The poll states that 68% of Americans thought in December that the economy was worsening. But looking a little further, actually 64% of Democrats thought it was getting better, compared to only 8% of Republicans. It kind of feels like this is the actual information we should be concerned with in the poll, and that you're only giving me part of the information for some reason.
Regarding the CPI, it does track food and beverage as a core category.
https://bls.gov/CPI/questions-and-answers/
I agree we have a lot of work to do still, but I'm sure we can also agree that a significant portion of Americans are also not very informed and generally make poor financial choices.
That's what you're going with? Over half the country is just making poor financial choices?

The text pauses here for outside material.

Neural-network predictions for materials that may not exist

We ran ML-r²SCAN+rVV10 on MgB4TeSe4S4 (R3) and found that its elastic stiffness constant C44 is 10.1 GPa. We ran ML-r²SCAN+rVV10 on Mg2Li2AsP (P-6m2) and found that its DOS effective mass m*_DOS (holes) is 1.42 m_0. When AlNbO4 (Pbcn) is calculated with ML-r²SCAN, the energy of zero-point lattice vibrations is 80 meV per atom. When Y2Ta6Ni2Bi15O5 (P-3m1) is calculated with ML-r²SCAN+U+rVV10, the F_vib including zero-point energy at 100 K is 20.6 meV per atom. We ran ML-r²SCAN on NiCoCuSi (F-43m) and found that its unscreened Drude plasma energy is 5.55 eV. When InHoO3 (Pnma) is calculated with ML-r²SCAN+U, the conduction-band density-of-states effective mass is 0.35 m_0. We ran ML-r²SCAN on CuFeB2O6 (R-3) and found that its mean-field transition temperature T_MF is 549 K. When Ru2Ir8Ni16Co4V3 (C2/m) is calculated with ML-r²SCAN, the bandwidth of hyperbolic dispersion is 0.000 eV.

I'll give you that I mixed up core inflation and CPI.
I mean yeah, you yourself are here arguing the wrong facts, and I assume you consider yourself educated. You think a high school graduate in Iowa is going to have received financial literacy education? I severely doubt it.
I also am actually going with the fact that the data you gave me is highly partisan in nature. Republicans are in another reality man. I think we'd be doing ourselves a disservice falling for their talking points.
They didn't only survey partisan people. That's the percentage of people who responded and identified as Democrat/Republican. Political apathy polls also consistently sit at about half the country.
And campaigning on, "you're all just stupid" is a very brave move. That alone would answer the question the author so bravely poses and then ignores.